Neither war comics, nor 1950s films nor computer games could remotely be described as subtle: the enemy does not appear as a fellow human being. The Great War poet Wilfred Owen’s dawning realisation of the humanity of his visitant in ‘Strange Meeting’ illustrates the dehumanising of the other that allows industrial slaughter to proceed.  It is not clear whether his loathly opposite, the man he had recently killed was a German, or perhaps his own true self:

With piteous recognition in fixed eyes,

Lifting distressful hands as if to bless.[1]

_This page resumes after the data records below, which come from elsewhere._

Ru 4.013 5.45 12.28
Ru -2.689 7.756 12.322
Ru -0.01 7.785 12.264
Ru 5.394 7.763 12.323
Ru -1.308 10.082 12.294
Ru 1.343 10.096 12.316
Ru 6.753 10.17 12.298
Ru 6.762 0.725 12.359
Ru 4.069 0.839 12.416
Ru 10.803 3.083 12.387
Ru 2.63 7.752 12.365
Ru 8.087 7.762 12.369
Ru 4.04 10.14 12.365
Ru -4.058 10.154 12.373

That ‘slaughter’ should be personified as the subject of a sentence shows how war de-personalises, de-humanises people. War, conflict and death are seen as a conjunction of irresistible, superhuman powers, sweeping away combatant and civilian alike, powers that were indeed personified by the ancients, like John’s four horsemen (Revelation 6), or in Shakespeare’s play:

… Caesar’s spirit, ranging for revenge,

With Atë by his side come hot from Hell,

Shall in these confines with a monarch’s voice

Cry “Havoc!” and let slip the dogs of war …  Julius Caesar III.i. 270-273.

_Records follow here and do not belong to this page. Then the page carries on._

Relaxed structures: CaVO3

In CaVO3 at 12 GPa, every Ca atom was replaced by Sr, Cd or Pb. Each began in the structure of CaVO3, and the atoms and the lattice relaxed at 12 GPa within its symmetry.

SrVO3 (Pm-3m), at 12 GPa, spin-polarized, relaxed in PBE (VASP):
{"group": "Pm-3m", "cell": {"a": 3.79}, "sites": [["O", "3d", 0, 0, 0.5], ["Sr", "1b", 0.5, 0.5, 0.5], ["V", "1a", 0, 0, 0]]}

CdVO3 (Pm-3m), at 12 GPa, relaxed in PBE (VASP):
{"group": "Pm-3m", "cell": {"a": 3.741}, "sites": [["Cd", "1b", 0.5, 0.5, 0.5], ["O", "3d", 0, 0, 0.5], ["V", "1a", 0, 0, 0]]}

PbVO3 (Pm-3m), at 12 GPa, spin-polarized, relaxed in PBE (VASP):
{"group": "Pm-3m", "cell": {"a": 3.824}, "sites": [["O", "3d", 0, 0, 0.5], ["Pb", "1b", 0.5, 0.5, 0.5], ["V", "1a", 0, 0, 0]]}
Relaxed structures from a DFT study of Na in place of Li at the 180° domain wall on (11-20) in R3c LiNbO3

They can include metastable forms and reference structures, such as a clean host or a free molecule. Learned potentials proposed many of the starting structures, and made any amorphous part.

The defect with the wall at one place (Li43NaNb44O132), relaxed in r2SCAN+rVV10:
220
Lattice="9.2254 2.9541 0 -9.2254 5.9081 0 4.6119 1.4767 28.1051" pbc="T T T"
O -1.583 2.256 0.305
O -6.198 5.215 0.309
O -1.571 7.848 0.349
O 3.043 4.897 0.35
O 3.135 2.047 0.633
O -1.475 4.997 0.633
Nb -2.821 3.513 1.315
Nb 4.088 3.535 1.254
Li 0.182 3.57 1.34
Li 7.042 3.573 1.302
Nb -7.431 6.461 1.309
Li -4.435 6.524 1.339
Nb -0.528 6.49 1.254
Li 2.431 6.53 1.306
O 5.459 4.986 1.971
O 0.843 7.938 1.97
O 5.443 2.271 2.214
O 0.832 5.226 2.215
O 0.869 1.932 2.274
O -3.744 4.888 2.274
O -1.431 3.396 2.831
O -6.045 6.35 2.832
O 3.17 3.752 2.931
O -1.444 6.704 2.931
O 7.775 3.507 3.162
O 3.164 6.463 3.164
Nb -0.532 2.033 3.826
Li 2.475 2.075 3.815
Nb -5.147 4.989 3.83
Li -2.136 5.028 3.819
Nb 1.767 4.989 3.842
Li 4.749 4.985 3.849
Nb -2.847 7.944 3.841
Li 0.137 7.937 3.846
O 0.866 3.491 4.511
O -3.747 6.446 4.512
O 0.866 0.773 4.739
O -3.746 3.73 4.739
O 5.506 3.398 4.831
O 0.894 6.352 4.832
O 3.2 4.874 5.387
O -1.413 7.83 5.385
O -1.439 2.252 5.476
O -6.052 5.205 5.48
O 3.172 2.014 5.706
O -1.44 4.969 5.705
Nb -2.837 3.509 6.386
Li 0.168 3.549 6.398
Nb 4.075 3.511 6.374
Li 7.055 3.507 6.369
Nb -7.452 6.464 6.385
Li -4.44 6.505 6.401
Nb -0.539 6.469 6.371
Li 2.445 6.46 6.367
O 5.472 4.983 7.053
O 0.859 7.937 7.054
O 5.477 2.272 7.287
O 0.865 5.224 7.286
O 0.877 1.917 7.384
O -3.736 4.87 7.387
O -1.435 3.408 7.943
O -6.049 6.362 7.944
O 3.142 3.747 8.005
O -1.472 6.701 8.001
O 7.765 3.506 8.245
O 3.154 6.458 8.247
Nb -0.511 2.031 8.903
Li 2.488 2.091 8.878
Nb -5.126 4.988 8.903
Li -2.123 5.046 8.874
Li 4.74 5.049 8.911
Li 0.126 8.004 8.912
Nb 6.398 2.055 8.964
Nb 1.782 5.009 8.956
O 0.833 3.519 9.583
O -3.78 6.472 9.585
O 5.353 3.415 9.87
O 9.952 3.732 9.907
O 0.742 6.371 9.865
O 5.337 6.685 9.912
O 3.068 4.852 10.503
O 7.67 5.169 10.541
O -1.543 7.808 10.496
O 3.057 8.124 10.54
O 2.964 2.111 10.823
O -1.65 5.066 10.822
Nb -2.598 3.573 11.442
Nb -7.21 6.529 11.446
Li 1.321 3.547 11.523
Li 8.281 3.53 11.496
Nb 4.308 3.603 11.501
Li -3.299 6.496 11.529
Nb -0.296 6.547 11.502
Li 3.667 6.489 11.498
O 5.254 5.083 12.162
O 0.639 8.039 12.159
O 0.657 1.897 12.396
O -3.955 4.841 12.409
O 5.227 2.225 12.465
O 0.626 5.176 12.451
O 2.92 3.711 13.025
O -1.693 6.67 13.017
O -1.696 3.364 13.13
O -6.302 6.308 13.125
O 7.554 3.612 13.364
O 2.945 6.558 13.363
Li 3.62 2.079 14.007
Li -0.994 5.034 14.004
Nb 2.03 5.07 14.03
Li 5.961 5.089 14.035
Nb 8.953 5.083 14.021
Nb -2.593 8.03 14.013
Li 1.344 8.036 14.034
Nb 4.34 8.023 14.033
O 0.613 3.633 14.703
O -4.008 6.582 14.697
O 5.237 3.402 14.934
O 0.608 6.327 14.895
O 9.852 3.753 15.003
O 5.218 6.678 15.045
O 7.532 5.189 15.615
O 2.917 8.14 15.598
O 2.916 4.864 15.679
O -1.73 7.796 15.664
O 2.925 2.162 15.905
O -1.701 5.093 15.915
Nb -0.289 6.508 16.548
Li 8.263 3.55 16.575
Li 1.344 3.584 16.596
Nb 4.349 3.577 16.586
Li -3.286 6.541 16.582
Li 3.634 6.531 16.595
Nb 6.64 6.522 16.587
Nb 2.044 9.498 16.562
O 0.567 8.081 17.089
O 5.222 5.102 17.262
O 9.852 4.851 17.528
O 5.231 7.824 17.513
O 5.231 2.25 17.577
O 0.63 5.232 17.577
O 2.917 3.704 18.159
O -1.67 6.688 18.164
O 2.931 9.301 18.213
O 7.521 6.359 18.255
O 7.55 3.618 18.497
O 2.932 6.562 18.512
Li 3.636 2.096 19.156
Nb 2.051 5.032 19.168
Li -0.971 5.081 19.19
Li 5.924 5.07 19.176
Nb 8.931 5.092 19.152
Nb -2.569 8.008 19.161
Na 1.19 8.018 19.155
Nb 4.345 8.014 19.156
O 0.621 3.631 19.813
O -3.998 6.589 19.815
O 5.231 3.392 20.071
O 0.572 6.202 20.137
O 5.207 6.686 20.166
O 9.787 3.847 20.269
O 7.494 5.218 20.728
O 2.935 4.867 20.815
O -1.664 7.824 20.796
O 2.929 8.194 20.752
O 2.921 2.162 21.067
O -1.736 5.11 21.085
Li 1.332 3.583 21.734
Nb 4.351 3.578 21.725
Li 8.262 3.604 21.71
Li -3.293 6.517 21.733
Li 3.633 6.55 21.727
Nb 6.632 6.534 21.745
Nb -0.29 6.515 21.772
Nb 2.041 9.511 21.751
O 5.222 5.101 22.404
O 0.628 8.043 22.378
O 5.224 2.234 22.709
O 9.856 4.881 22.689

While War and Death are personified, the enemy is depersonalised; he can then be sacrificed to Atë and Mammon and all false gods of War.

MMB.

[1]              Wilfred Owen, ‘Strange Meeting’ in ‘Poems’, Ed. Siegfried  Sassoon, 1920. The Project Gutenberg EBook of Poems, by Wilfred Owen, Produced by Alan R. Light, Gary M. Johnson, and David Widger, [EBook #1034] Release Date: August 10, 2008.